Friday, 12 June 2009

Return to the Nexus

Having talked about jargon in my previous post, I'm now going to do my best to steer clear of it, and discuss current Higher Education research in such a way that anyone who works in HE (and indeed, anyone outside HE) will be able to follow what I'm talking about.

Right now, what I'm talking about is an article in the April 2009 issue of Teaching in Higher Education. It's called 'Re-conceptualising the concept of a nexus? A survey of 12 Scottish IS/IM
academics' perceptions of a nexus between teaching, research, scholarship and consultancy,' it's by Kevin Grant and Sonia J. Wakelin, and it's in Vol. 14, No. 2, April 2009 (pp. 133-146).

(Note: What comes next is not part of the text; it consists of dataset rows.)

First-principles data

crystal  symmetry  case  experimental value  method  remark  result
Ag2HfBaSb4  P4mm  -  -  PET-OMAD-S (machine-learned potential)  -  incompressibility 60 GPa
AuSbS2  P4mm  +1.2% strain applied along the [110] axis  -  DFT (LDA)  -  density of states within about 0.2 eV of the Fermi energy 0.231 states/eV per atom; average Fermi velocity 10.48 10⁵ m/s
Tl2ZnLa2Li  P-6m2  -  -  DFT-PBE  -  density of states within about 0.2 eV of the Fermi energy 1.133 states/eV per atom
SiGe7  P-43m  (110) in-plane biaxial strain of -2%  -  DFT-PBEsol  -  calculated bandgap 0.00 eV
HgCdSe2  P3m1  +2.4% strain applied along the [1-100] axis  -  DFT-PBE  -  a-axis length 4.480 Å; unit-cell parameter c 7.164 Å; crystallographic density Dx 6.395 g/cc; ⟨dNN⟩ 2.702 Å; shortest bond length from Hg to its first coordination sphere 2.713 Å; maximum first-shell Hg–neighbour separation r_max 2.723 Å
AlLa2ScO6  R3  -  -  DFT-PBE  -  calculated minimum vertical band gap 4.125 eV
Ti3HfS8  P-4m2  -  -  DFT-PBE  -  average volume per atom 18.9 Å³/atom
PbGe2SeTe2  P3m1  -  -  MACE-MPA-0 (machine-learned potential)  -  lowest zone-center optical phonon frequency (negative if imaginary) 39.98 1/cm
cubic elpasolite cesium lanthanum lithium bromide  -  -  a = 11.279 Å (elpasolite (cubic K2NaAlF6 type), powder X-ray diffraction); Cs2LiLaBr6 (elpasolite, Fm-3m): density 4.2 g/cm³ (single crystal, Ce-doped)  DFT-r2SCAN  -  crystallographic density Dx 4.080 g/cc; ⟨dNN⟩ 3.012 Å; a-axis length 11.32 Å; avg. NN distance at the Br site (2 neighbors) 2.830 Å
MnAl (manganese aluminum)  Pm-3m  -  -  PW91  not the ground state; doubtful  density of states within about 0.4 eV of the Fermi energy 1.745 states/eV per atom
Ta2Nb3C5  P-6m2  -  -  PET-MAD-S 1.6 (machine-learned potential)  -  modulus of rigidity (Hill average) 79.45 GPa; E_Hill 213.5 GPa; elastic stiffness c11 405.5 GPa; elastic stiffness c12 123.1 GPa; elastic stiffness c13 102.5 GPa; elastic stiffness c33 601.8 GPa
trigonal trimagnesium diantimonide  -  (11-20) in-plane biaxial strain of +0.5%  -  DFT-r2SCAN  -  relative change in the (11-20) interplanar spacing -0.367 %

Before I go any further, 'IS' stands, in this article, for Information Systems, and 'IM' stands for Information Management.

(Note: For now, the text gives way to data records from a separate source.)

DFT results

1. TlLi₃ in Fm3̄m, #225, at p = 1.5 GPa: r²SCAN near-Fermi-level density of states (DOS, window half-width ≈ 0.2 eV) 0.351 states/eV per atom, mean Fermi speed 9.314 10⁵ m/s
2. AlSr₃O in Pm3̄m, #221, lattice parameters set to Sr₃InO values: r²SCAN near-Fermi-level density of states (DOS, window half-width ≈ 0.2 eV) 0.879 states/eV per atom
3. W₂S in P4/nmm, #129, lattice parameters set to Nb₂S values: optB88-vdW near-Fermi-level density of states (DOS, window half-width ≈ 0.2 eV) 0.903 states/eV per atom
4. AlNb in P2₁/m, #11: GGA-PBEsol near-Fermi-level density of states (DOS, window half-width ≈ 0.2 eV) 0.574 states/eV per atom, mean Fermi speed 3.929 10⁵ m/s, shear modulus (VRH average) 63.08 GPa, aggregate Young's modulus Y (VRH) 166.2 GPa, Voigt-Reuss-Hill Poisson ratio ν_VRH 0.317, polycrystalline longitudinal sound velocity 6.238 km/s
5. BeAuAs in P6₃mc, #186: GGA-PBEsol near-Fermi-level density of states (DOS, window half-width ≈ 0.2 eV) 0.083 states/eV per atom
6. L12 Pt₃Zr in Pm3̄m, #221: HSE near-Fermi-level density of states (DOS, window half-width ≈ 0.2 eV) 0.087 states/eV per atom
7. C15b SnCu₄Mg, (001) biaxial strain, ε = +2%: LDA near-Fermi-level density of states (DOS, window half-width ≈ 0.2 eV) 0.151 states/eV per atom, E_strained − E_unstrained 6.625 meV/atom, average in-plane stress (tensile positive) 3.859 GPa
8. PtO₂F in C222₁, #20: TM near-Fermi-level density of states (DOS, window half-width ≈ 0.2 eV) 0.727 states/eV per atom
9. YCuSn in P63mc, on the lattice of YAuSn: HSE near-Fermi-level density of states (DOS, window half-width ≈ 0.2 eV) 0.111 states/eV per atom
10. Cu₄RhNb in F4̄3m, #216, at p = 3 GPa: LDA near-Fermi-level density of states (DOS, window half-width ≈ 0.2 eV) 0.308 states/eV per atom
11. B2 CuPd: HSE near-Fermi-level density of states (DOS, window half-width ≈ 0.2 eV) 0.216 states/eV per atom, mean Fermi speed 9.082 10⁵ m/s
12. TaNb6In in Pm-3: GGA-PBEsol near-Fermi-level density of states (DOS, window half-width ≈ 0.2 eV) 0.927 states/eV per atom, shear modulus (VRH average) 70.20 GPa, aggregate Young's modulus Y (VRH) 186.3 GPa, elastic tensor component C11 284.1 GPa, elastic tensor component C12 126.7 GPa, elastic tensor component C44 65.03 GPa
13. BaAgAl6 in P4/mmm: r²SCAN near-Fermi-level density of states (DOS, window half-width ≈ 0.2 eV) 0.274 states/eV per atom
14. HfTaZrSi6 in P2: vdW-DF-cx near-Fermi-level density of states (DOS, window half-width ≈ 0.2 eV) 0.273 states/eV per atom
15. Al₄LaY in F4̄3m, #216: SOGGA near-Fermi-level density of states (DOS, window half-width ≈ 0.2 eV) 0.703 states/eV per atom
16. fct PtCo, under uniaxial strain of +2% in the [001] direction: r²SCAN near-Fermi-level density of states (DOS, window half-width ≈ 0.2 eV) 0.731 states/eV per atom, mean Fermi speed 4.771 10⁵ m/s, electron spin polarization in an energy window around EF -58.56 %, max. atomic spin moment ms 2.172 μ_B, E_strained − E_unstrained 3.547 meV/atom, uniaxial tensile stress (negative in compression) 4.211 GPa [experiment: PtCo (P4/mmm): ordered moment = 1.7 μB (for Co, on a powder)]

Grant and Wakelin conducted 12 interview with IS/IM academics from one teaching-oriented university and one research-led university, both in Scotland. They found that for most of the interviewees, 'research-teaching' was less a nexus than a one-way street:most of the academics said their research informed their teaching, but no-one suggested that their teaching influenced their research.

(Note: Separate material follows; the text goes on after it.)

First-principles data

We ran GGA-PBE on a neutral O monovacancy (next to 2 Re) in ReWO₆ [P4/mmm] (32-atom cell) and found that its mean outward relaxation of the nearest neighbours around the defect is 0.081 Å and its displacement d_max of the most displaced host atom is 0.141 Å.
We ran r2SCAN+rVV10 on a neutral Sb vacancy (site 1 of 2) in GeSb2Te4 [R3m] (28-atom cell) and found that its mean outward relaxation of the nearest neighbours around the defect is -0.047 Å and its displacement d_max of the most displaced host atom is 0.264 Å.
When a neutral Te monovacancy in Cd₃S₂Te [P3m1] (under -3% of biaxial strain in the (0001) plane (on the ordered crystal's own axes), 24-atom cell) is calculated with LDA, the mean outward relaxation of the nearest neighbours around the defect is -0.325 Å and the displacement d_max of the most displaced host atom is 0.649 Å.
We ran PBE+D3(BJ) on a neutral Se vacancy (site 1 of 3) in Hf2ZrSe6 [P-3m1] (36-atom cell) and found that its mean outward relaxation of the nearest neighbours around the defect is 0.056 Å and its displacement d_max of the most displaced host atom is 0.057 Å.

They conclude by arguing that a 'process view' of the 'nexus' is more useful than a 'substantive view'. That is to say, focusing on 'process' rather than 'product' (two concepts that it is often difficult to disentangle when you're looking at academic practice).

Here's what they say about the 'substantive view':
This substantive view seems to suggest that when academics make/take gestures towards the nexus, for example, using a journal paper to teach a particular concept, then they assume that they can control and predict the impact of using that particular journal paper on the students’ learning and, indeed, on their teaching practice, a notion which may be inherently flawed (p. 141).
In place of this, they draw on Complex Adaptive Systems (CASs) to propose a model based on three parts: 'the set of considerations, the network definint the relationships between all elements and the set of outcomes or consequences of the processes' (p. 141). Here's what they suggest, on a practical level:
Academics should not try to control and ‘over plan’ for a nexus to emerge, but instead they should encourage themselves to engage with students in dialogue regarding the topic area and to use everybody’s experiences to support learning in themselves and within the class group. It is further advocated that, when seeking to create a nexus in class, academics should not focus solely on the actual products of academic processes, that is, a particular journal paper, and/or a consultancy experience. Rather, they should find ways to help students to make interconnections themselves, by giving students an insider’s view of the process of research and/or consultancy in their domain.
I think this product/process distinction is useful, and worth exploring further.

Incidentally, this article has a good literature review at the beginnig, so if you're trying to get a sense of the lay of the land in this field, you could do worse than read the first four pages.